In his mind, he says, each positive integer up to 10,000 has its own unique shape, colour, texture and feel. He has described his visual image of 289 as particularly ugly, 333 as particularly attractive, and pi as beautiful. The number 6 apparently has no distinct image yet what he describes as an almost small nothingness, opposite to the number 9 which he calls large and towering. In his memoir, Tammet states experiencing a synaesthetic and emotional response for numbers and words.
Tammet holds the European record for reciting pi from memory to 22,514 digits in five hours and nine minutes on 14 March 2004.
Tammet has reportedly learned 10 languages, including Romanian, Gaelic, Welsh, and Icelandic which he learned in a week for a TV documentary.
Tammet met his first partner, software engineer Neil Mitchell, in 2000. Tammet lived with him in Kent, where they had a quiet regimented life at home with their cats, preparing meals from their garden. Tammet and Mitchell operated the online e-learning company Optimnem, where they created and published language courses.

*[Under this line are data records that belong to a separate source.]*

YbAgS2 (I41/amd) by r²SCAN+rVV10 => max. atomic moment 0.59 μ_B, magnetization 0.09 T, magnitude of the spin polarisation P at the Fermi energy 86 %, energy by which FM order is favored over the best competing order 4 meV per magnetic atom
Ga7Te10 (R32) by r2SCAN meta-GGA => theoretical direct gap Eg^dir 1.21 eV
vanadium manganese boride VMnB3 (Cmcm) by r2SCAN meta-GGA => crystal density 5.55 g/cm³, cohesive energy per atom 5.82 eV/atom, Fermi-level density of states 0.237 per eV per atom
NiTe (R-3m) by r²SCAN+rVV10 => shear modulus 22 GPa, Young modulus 57 GPa
SrVTeO6 (P-31c) by r2SCAN meta-GGA => ΔEf -2.23 eV/atom
scandium titanium oxide Sc2Ti3O9 (C2/m) by r²SCAN+rVV10 => ΔEf -3.34 eV/atom
lead telluride PbTe3 (P4/mmm) by HSE06+D3 => ΔEf -0.14 eV/atom
Zn2GeS4 (I-4), neutral Va_S center, S-rich by r2SCAN meta-GGA => defect formation energy 2.38 eV
wurtzite-derived Mg2PN3 by r2SCAN meta-GGA => crystal density 3.12 g/cm³, energy relative to competing phases -244 meV/atom, cohesive energy per atom 4.65 eV/atom
ScW(PO4)3 (R-3) by HSE06 hybrid DFT => theoretical direct gap Eg^dir 3.85 eV
zirconium tantalum nitride ZrTa3N6 (P2_1/m), (30-1) face, slab: large by r2SCAN meta-GGA => DFT-r2SCAN adsorption energy of atomic hydrogen -0.617 eV
Cu2ZnIn2S5 (C2221) by HSE06 hybrid DFT => theoretical direct gap Eg^dir 1.46 eV
Ti2FeRu2Rh3B2 (Pbam), (230) surface by r2SCAN meta-GGA => surface formation energy 2.72 J m⁻²
barium titanium oxide Ba3Ti3O8 (Cmcm), neutral Va_O center, O-rich by r2SCAN meta-GGA => defect formation energy 5.64 eV
cesium zinc bromide CsZnBr3 (C2/c) by r²SCAN+rVV10 => ΔEf -1.45 eV/atom
Ru-In compound RuIn2 (Fm-3m), (110) face by r2SCAN meta-GGA => WF 4.33 eV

In2AlBi3 (Cm, #8), on the lattice of In2AlSb3 | DFT-HSE06 | density of states within about 0.2 eV of the Fermi level 0.328 states/eV per atom
CsAcSe2 (P63/mmc, #194), +0.8% biaxial strain in the (11-20) plane | DFT-r2SCAN | strain normal to the (11-20) plane -0.538 %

Tammet now lives with a new partner, Jérôme Tabet, a French photographer whom he met while promoting his autobiography. Although he has said that he did not think he would be here if it were not for the love and support of Mitchell, more recently he noted that he used to live a rigid existence aimed at calming his many anxieties — "I was very happy, but it was a small happiness" — whereas now, as the subtitle of Embracing the Wide Sky: A tour across the horizons of the mind asserts, he believes that we ought to seek to liberate our brains – a belief reflected in his new life:
My life used to be very simple and regimented but since then I have travelled constantly and given lots of lectures and it just changed me... It made me much more open, much more interested in, I guess, the full potential of what my mind could do... Because of that change I grew and in a sense I grew apart from my long-term partner, so we parted amicably in 2007, and a short while later I met my current partner, who is from France so I decided to go and live with him in Avignon.